Lebanon News

French voters in Beirut choose 'between the bad and the worse'

BEIRUT: French voting stations in Beirut witnessed a low voter turnout for the second round of presidential elections on Sunday, local media reported.

“The turnout up till now (Sunday noon) is still lower than the first round of elections (in Beirut),” French Consul General in Beirut Cécile Longé was quoted as saying by the National News Agency.

In the second round of elections and after a campaign rife with scandals and close competition, French voters will vote Sunday in favor of Emmanuel Macron, often described as a pro-European Union centrist or Marine Le Pen, an anti-EU, anti-immigration far-rightist for a term of five years.

“We are choosing between the bad and the worse,” a man told local New TV reporter as he entered the voting center at the French Embassy in Beirut.

Three voting centers were opened in Beirut, at the French Embassy compound and French School in the Sodeco quarter, and the Higher School of Business in Ras Beirut.

While parents were busy casting their votes inside the French Institute adjacent to the French Embassy, children were playing outside in the practically empty entrances, unlike the high turnout witnessed during the first round of elections on April 24.

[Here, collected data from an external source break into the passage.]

Simulation summary

When monoclinic Al2GeMgN4 (No. 7) is calculated with HSE06 with spin-orbit coupling where it matters, at 300 K, the electron density-of-states effective mass (HSE06) is 0.30 m_0. When orthorhombic Bi2Ga4O9 (No. 55) is calculated with HSE06 with spin-orbit coupling where it matters, at 300 K, the electron density-of-states effective mass (HSE06) is 0.79 m_0. When thortveitite-type calcium pyroarsenate (No. 12) is calculated with HSE06 with spin-orbit coupling where it matters, at 300 K, the electron density-of-states effective mass (HSE06) is 0.51 m_0. When rhombohedral B2CaGeO6 (No. 148) is calculated with HSE06 with spin-orbit coupling where it matters, at 300 K, the electron density-of-states effective mass (HSE06) is 1.40 m_0.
First-principles data

clean Cu(111), ordered monolayer of the alkyne C20H38 (R-C≡CH → RCC* + ½ H2, R = octadecyl), 4.55 molecules per nm², 1 per cell / rev-vdW-DF2 (remark: this kind of calculation missed its lab check; such changes were mostly too negative) / coating-induced work function change -1.88 eV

Simulation summary

With r²SCAN+rVV10, we obtain for Zn₂Al₁₀Ga₃P₆As₉ (space group Cm) (distant dopant pair) (remark: doubtful) a pair interaction energy E_int (negative values indicate attraction) of 0.004 eV. With PET-OMat-S (machine-learned potential), we obtain for Nb4TaIr11 (space group P4/mmm) (middle pair) a pair interaction energy E_int (negative values indicate attraction) of -0.116 eV. With PET-MAD-S 1.6 (machine-learned potential), we obtain for In6Ga2P2As5Te (space group Cm) (close pair) a pair interaction energy E_int (negative values indicate attraction) of 0.582 eV. With HSE06, we obtain for ordered PdAl₀.₈₇₅Ga₀.₁₂₅ (space group I4/mmm) (pair in the close arrangement) (remark: doubtful: it includes the strain energy of another functional's geometry) a pair interaction energy E_int (negative values indicate attraction) of -0.003 eV. Calculations on Ga₆In₂AsSe₇ (space group P1) (distant dopant pair) with HSE06+D3(BJ) (remark: doubtful: it includes the strain energy of another functional's geometry) yield a pair interaction energy E_int (negative values indicate attraction) of -0.220 eV. With r²SCAN+SOC, we obtain for Cu₂Ru₆Ti₇Ta (space group Cm) (pair in the close arrangement) (remark: doubtful: it includes the strain energy of another functional's geometry) a pair interaction energy E_int (negative values indicate attraction) of 0.053 eV. Calculations on CdZn₁₁S₂Se₁₀ (space group P1) (dopant pair: middle) with Stillinger-Weber (force field) (remark: doubtful: the cell, or its vacuum, may be too small for this result) yield a pair interaction energy E_int (negative values indicate attraction) of -0.013 eV. Calculations on Al₆In₅CdN₁₂ (space group Pmm2) (distant dopant pair) with r²SCAN+D3(BJ) yield a pair interaction energy E_int (negative values indicate attraction) of -0.040 eV. With PBEsol, we obtain for Ga₉Au₁₀Zn₂Sb₉ (space group P3) (distant dopant pair) (remark: doubtful: the reference from which the result counts may be unsound) a pair interaction energy E_int (negative values indicate attraction) of -0.124 eV. Calculations on BiTa₄S₇ (space group Cm) (dopant pair: middle) with TM (remark: doubtful: it includes the strain energy of another functional's geometry) yield a pair interaction energy E_int (negative values indicate attraction) of 0.052 eV. With r2SCAN, we obtain for Ge7SbSi16 (space group P-3m1) (far pair) a pair interaction energy E_int (negative values indicate attraction) of 0.121 eV. Calculations on Se₁₈S₈I (space group C2) (dopant pair: middle) with rVV10 yield a pair interaction energy E_int (negative values indicate attraction) of -0.277 eV. With PET-OMat-S (machine-learned potential), we obtain for Si₆Ge₅S (space group Cm) (pair in the close arrangement) a pair interaction energy E_int (negative values indicate attraction) of -1.132 eV. Calculations on Pd₄Pt₅IrSi₅ (space group C2) (distant dopant pair) with r²SCAN+SOC (remark: doubtful: it includes the strain energy of another functional's geometry) yield a pair interaction energy E_int (negative values indicate attraction) of -0.087 eV. With r2SCAN, we obtain for Ba₄Te₂PS₇ (space group Cm) (dopant pair: middle) (remark: doubtful: the reference from which the result counts may be unsound) a pair interaction energy E_int (negative values indicate attraction) of -0.798 eV. With PET-OMAD-S (machine-learned potential), we obtain for Ta8NiB6 (space group C2/m) (far pair) a pair interaction energy E_int (negative values indicate attraction) of -0.022 eV. Calculations on SnBGe₁₀ (space group P1) (dopant pair: middle) with GFN1-xTB (tight binding) yield a pair interaction energy E_int (negative values indicate attraction) of -0.032 eV. Calculations on W8Ge2GaSi13 (space group I4mm) (close pair) with mBEEF (remark: doubtful: it includes the strain energy of another functional's geometry) yield a pair interaction energy E_int (negative values indicate attraction) of 0.170 eV. Calculations on Zn₂Au₅Pt (space group R3̄m) (distant dopant pair) with r²SCAN+SOC (remark: doubtful: it includes the strain energy of another functional's geometry) yield a pair interaction energy E_int (negative values indicate attraction) of -0.177 eV. Calculations on CaSb₇Te₆ (space group R3m) (distant dopant pair) with SOGGA (remark: doubtful: it includes the strain energy of another functional's geometry) yield a pair interaction energy E_int (negative values indicate attraction) of 1.756 eV. Calculations on Zr5TaAsN5 (space group P1) (middle pair) with HSE06 (remark: doubtful: it includes the strain energy of another functional's geometry) yield a pair interaction energy E_int (negative values indicate attraction) of -1.232 eV. With BEEF-vdW, we obtain for GaCd₅Be₂Se₈ (space group I222) (distant dopant pair) (remark: doubtful: it includes the strain energy of another functional's geometry) a pair interaction energy E_int (negative values indicate attraction) of -0.280 eV. With PBEsol, we obtain for AlGa₅MgN₂P₅ (space group P1) (distant dopant pair) (remark: doubtful) a pair interaction energy E_int (negative values indicate attraction) of -1.184 eV. With HISS, we obtain for Ga₂Ag₄LaCa₅ (space group Cmmm) (pair in the close arrangement) (remark: doubtful: it includes the strain energy of another functional's geometry) a pair interaction energy E_int (negative values indicate attraction) of -0.094 eV. With PET-OMat-S (machine-learned potential), we obtain for Bi₁₀Sn₂Se₉O₁₂ (space group Cm) (distant dopant pair) (remark: doubtful: the cells may differ in a second way, such as a distortion that only some of them made, so their differences needn't come from the stated change) a pair interaction energy E_int (negative values indicate attraction) of 0.185 eV. Calculations on Cr₇Ge (space group P4/mmm) (dopant pair: middle) with MACE-MPA-0 (machine-learned potential) yield a pair interaction energy E_int (negative values indicate attraction) of 0.065 eV. Calculations on AlGa₆TiAs₈ (space group P1) (distant dopant pair) with HSE06 (remark: doubtful: it includes the strain energy of another functional's geometry) yield a pair interaction energy E_int (negative values indicate attraction) of 0.561 eV. With HSE06, we obtain for In2Ga5GeP2Sb6 (space group P1) (far pair) (remark: doubtful: it includes the strain energy of another functional's geometry) a pair interaction energy E_int (negative values indicate attraction) of -0.169 eV. With BEEF-vdW, we obtain for CoAl₁₃Nb₁₂ (space group P2/m) (distant dopant pair) (remark: doubtful: it includes the strain energy of another functional's geometry) a pair interaction energy E_int (negative values indicate attraction) of 0.190 eV. With PBEsol, we obtain for Sn₂Ga₁₉P₁₅Sb₆ (space group Cm) (pair in the close arrangement) a pair interaction energy E_int (negative values indicate attraction) of 0.026 eV. With PET-OMat-S+D3(BJ) (machine-learned potential), we obtain for GaIn₇GeP₇ (space group P1) (dopant pair: middle) a pair interaction energy E_int (negative values indicate attraction) of 0.164 eV. Calculations on Cu₆PdAg₉ (space group C2/m) (distant dopant pair) with EAM (force field) yield a pair interaction energy E_int (negative values indicate attraction) of -0.005 eV.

One center in each of south Lebanon’s Sidon, Mount Lebanon’s Jounieh and north Lebanon’s Tripoli were also opened for voters.

Posters for both Macron and Le Pen were raised at the entrance of the poll stations. Macron's poster read, "Ensemble, La France!" which translates into English as, "Together for France." Le Pen's banner said, "Choisir La France," or "Choose France".

Le Pen's posters had not appeared at the voting stations during the first round as they were delivered after the deadline set by the elections committee.

French ambassador to Lebanon Emmanuel Bonne thanked the volunteers "who helped make the elections process in Lebanon much more smooth," adding that “the Lebanese-French ties of Friendship are manifested now through the voting boxes.”

An additional voting station at the French Embassy in Beirut was dedicated to the French citizens living in Syria, Longé said, adding, however, that "the French authorities did not coordinate with Syrian authorities regarding any facilities for the participation of the French citizens residing in Syria, as the (diplomatic) ties between both sides have been cut."

Voting stations opened at 8:00 a.m. and will continue to receive voters until 7:00 p.m.